The state agency alleges that the airport "misexpended" grant funds allocated for specific airport improvement projects. Benny Benson told The Nugget earlier this month that "the Sisters Airport and its principals, Benny and Julie Benson, will follow Oregon Administrative Procedures in the review and response."
"The Sisters Airport management retained an attorney, who asked ODOT for two more weeks to get up to speed with our dispute claim," ODOT spokesman David Thompson told The Nugget. "We certainly granted that. So the new deadline for response is April 20."
ODOT's Thompson says that the agency has no further comment on the grant repayment demand for the time being.
"...Now that the two sides are about to engage in discussions of the dispute, we're not going to say anything else about it until something comes from the discussions," he wrote in an email to The Nugget.
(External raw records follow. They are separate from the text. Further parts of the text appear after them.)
Calculated properties

According to r2SCAN+rVV10 with HSE06 band edges, Ni(001) on MgGa2O4(001) (spinel structure) has a Schottky barrier to the conduction band of 1.55 eV.

At the r2SCAN+rVV10 with HSE06 band edges level, C2/m AlNbO4(20-1) on P3221 SiO2(10-10) shows a barrier height for holes going from AlNbO4 to SiO2 of 1.85 eV and a barrier height for electrons going from SiO2 to AlNbO4 of -0.899 eV.

At the r2SCAN+rVV10 with HSE06 band edges level, the Fm-3m LiF(100)/Pna21 ZnCl2(010) interface shows a barrier height for holes going from LiF to ZnCl2 of -2.17 eV and a barrier height for electrons going from ZnCl2 to LiF of 4.11 eV.

At the r2SCAN+rVV10 level, Bi2Te3 monolayer contacted by VS2 shows a rigid work of separation of 0.285 J m⁻², an out-of-plane spacing between the 2D layer and the electrode of 3.33 Å, a WF of the contact of 5.64 eV and a vacuum level shift on adding the 2D layer of -0.386 eV.

At the r2SCAN+rVV10 level, Pnma CaSnO3(100) on a F-43m SiC(110) substrate shows a W_sep of 3.60 J m⁻², a minimum distance across the interface d_min of 1.66 Å and an interfacial dipole of -0.796 eV.

At the r2SCAN+rVV10 with HSE06 band edges level, the F-43m CdS(110)/P-4m2 InGaAs2(100) [zincblende (110)] interface shows a barrier height for holes going from CdS to InGaAs2 of -1.42 eV and a barrier height for electrons going from InGaAs2 to CdS of 0.127 eV.

At the r2SCAN+rVV10 with HSE06 band edges level, the Pbca PdS2(001)/Ibam Na3AgO2(001) interface shows a barrier height for holes going from PdS2 to Na3AgO2 of -0.340 eV and a barrier height for electrons going from Na3AgO2 to PdS2 of -1.73 eV.

At the r2SCAN+rVV10 with HSE06 band edges level, the Fm-3m CaTe(100)/Fm-3m SrSe(100) interface shows a barrier height for holes going from CaTe to SrSe of 1.24 eV and a barrier height for electrons going from SrSe to CaTe of 0.325 eV.

At the r2SCAN+rVV10 level, monolayer GeS on HfN(100) (remark: the sheet didn't stay whole) shows a rigid work of separation of 1.97 J m⁻², an out-of-plane spacing between the 2D layer and the electrode of 2.79 Å, a WF of the contact of 2.28 eV and a vacuum level shift on adding the 2D layer of 1.61 eV.

At the r2SCAN level, Sc in Al at 600 K shows a volume increase per atom of solute in solid solution of 8.39 Å3.

At the r2SCAN+rVV10 with HSE06 band edges level, the P42/mnm CoF2(110)/P63/mmc InGaO3(10-12) interface shows a barrier height for holes going from CoF2 to InGaO3 of 1.25 eV and a barrier height for electrons going from InGaO3 to CoF2 of 2.92 eV.

At the r2SCAN+rVV10 level, P63/mmc TaS2(0001) on Pm-3m YMg(100) shows a W_sep of 2.91 J m⁻², a minimum distance across the interface d_min of 2.53 Å and a work function of TaS2 minus that of YMg of 3.10 eV.

According to r2SCAN with HSE06 band edges, AlAs(001) with a Cu overlayer (remark: this method failed a lab check: a barrier's change between two contacts on one III–V crystal; this method failed a lab check: a barrier's change between two nitrides or other such compounds on Si or Ge) has a Schottky barrier to the conduction band of 0.957 eV and a Schottky barrier to the valence band of 1.04 eV.

At the r2SCAN level, the ErIr3B2(30-31) surface in No. 191 shows a surface energy of 2.13 J m⁻².

At the r2SCAN level, AlTaO4 in No. 60 shows a reaction exothermicity with solid nickel of 0.00 eV per Ni atom and a first-step nickel uptake by weight of starting material of 0.0 %.

According to r2SCAN+rVV10, P63/mmc InSe(0001) on a P63/mmc MoS2(0001) substrate has a W_sep of 0.244 J m⁻², a minimum distance across the interface d_min of 3.47 Å and an interfacial dipole of 0.0311 eV.

According to r2SCAN+rVV10 with HSE06 band edges, the 2D heterostructure PtSeTe/MoSSe has a barrier height for electrons going from MoSSe to PtSeTe of -0.0955 eV.

According to r2SCAN+rVV10, the Ca(111)/SrF2(111) interface has a vertical distance across the interface of 2.29 Å.

At the r2SCAN+rVV10 level, P-3m1 Co2AlSi2(11-20) on a Fm-3m CaO(100) substrate shows a minimum distance across the interface d_min of 1.83 Å and an interfacial dipole of 2.36 eV.

At the r2SCAN+rVV10 level, R-3m Sb2Te3(0001) on a Cm ScAl3N4(010) [wurtzite (11-20)] substrate shows a W_sep of 0.469 J m⁻², a minimum distance across the interface d_min of 2.93 Å and an interfacial dipole of 0.0551 eV.

According to r2SCAN+rVV10, the 2D heterostructure PtSeS/MoSTe (remark: unreliable, as it has next to no gap) has an interlayer binding energy of 16.6 meV/Å^2, a d_interlayer of 3.61 Å and an interfacial dipole of 0.431 eV.

At the r2SCAN+rVV10 level, Fm-3m Al(111) on a P-31m Ta2N(0001) substrate, coincidence cell 4 shows a W_sep of 4.29 J m⁻², a minimum distance across the interface d_min of 2.65 Å and a work function of Al minus that of Ta2N of -0.700 eV.

At the r2SCAN+rVV10 with HSE06 band edges level, the Fm-3m NaCl(100)/P21/m ZrS3(001) interface shows a barrier height for holes going from NaCl to ZrS3 of -0.959 eV and a barrier height for electrons going from ZrS3 to NaCl of 3.76 eV.

According to r2SCAN+rVV10, P-3m1 SiTe2(10-10) on Fm-3m LiH(100) has a minimum distance across the interface d_min of 3.18 Å and an interfacial dipole of 0.108 eV.

According to r2SCAN+rVV10, R-3 NaBiO3(0001) on P42/mnm SnO2(101) has a W_sep of 0.498 J m⁻², a minimum distance across the interface d_min of 2.26 Å and an interfacial dipole of -1.16 eV.

According to r2SCAN+rVV10 with HSE06 band edges, the Fm-3m SrF2(111)/F-43m BAs(111)B interface, coincidence cell 2 has a barrier height for holes going from SrF2 to BAs of -4.24 eV and a barrier height for electrons going from BAs to SrF2 of 3.08 eV.

At the r2SCAN+rVV10 level, P21/c Pt5Se4(001) on Fm-3m VH2(110) shows a W_sep of 1.76 J m⁻², a minimum distance across the interface d_min of 2.12 Å and a work function of Pt5Se4 minus that of VH2 of 1.61 eV.

According to r2SCAN, W3ReC4 in No. 187 (partner: Ni(001)) has a r2SCAN work of adhesion to Ni(001) of 4.71 J m⁻².

At the r2SCAN+rVV10 level, P3121 BeF2(10-11) on a P42/mnm CoF2(100) substrate shows a W_sep of 0.932 J m⁻², a minimum distance across the interface d_min of 1.53 Å and an interfacial dipole of 1.10 eV.

At the r2SCAN+rVV10 with HSE06 band edges level, the Fm-3m ZrO2(111)/P42/mnm MgF2(100) interface shows a barrier height for holes going from ZrO2 to MgF2 of 3.13 eV and a barrier height for electrons going from MgF2 to ZrO2 of -1.50 eV.

At the r2SCAN level, the interface between Re and a-Al2O3 (remark: a learned potential made the glass) shows a metal work function after separation from the dielectric of 4.48 eV and an unrelaxed work of adhesion of 2.31 J m⁻².

According to r2SCAN+rVV10, Cmc21 Bi2SiO5(100) on a C2/c Y2MoO6(100) substrate has a W_sep of 1.98 J m⁻², a minimum distance across the interface d_min of 2.13 Å and an interfacial dipole of 0.784 eV.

The new deadline coincidentally coincides with the date of a new Oregon Department of Aviation hearing on adding Sisters Airport to Oregon's list of airports of state concern. The two processes are separate and ODA will act only on whether the airport meets one or more of the three criteria for listing in Appendix M/Exhibit 2 as a privately owned, public-use airport of state concern.
City Manager Rick Allen informed city councilors on Monday that the Skydive Awesome operation appears to be set to move to Madras. He quoted an email stating, "We will be operating this summer in Madras, OR while the City of Sisters and the Sisters airport sorts out multiple issues regarding general aviation and jump operations."
Allen told councilors that the email "confirms what I have heard from the Sisters Airport Manager and the Madras Airport, I guess it's pretty official. Secondly I do know that some items in the drop zone at the Madras Airport were being cleared for skydivers to land, I talked with the gentleman who was coordinating the removal of some posts for safety.
"This should decrease the tensions between the neighbors and airport..."
In another matter, Sara Kelly, Aquatic Resource Coordinator for Crook, Deschutes, Harney and Malheur counties with the Department of State Lands told The Nugget that DSL plans to make a site visit to the airport during the last week of April to evaluate the status of a paved "runout" on the airport runway. The runout sits on common area owned by the adjacent Eagle Air Estates subdivision and may have been built on lands mapped as wetlands.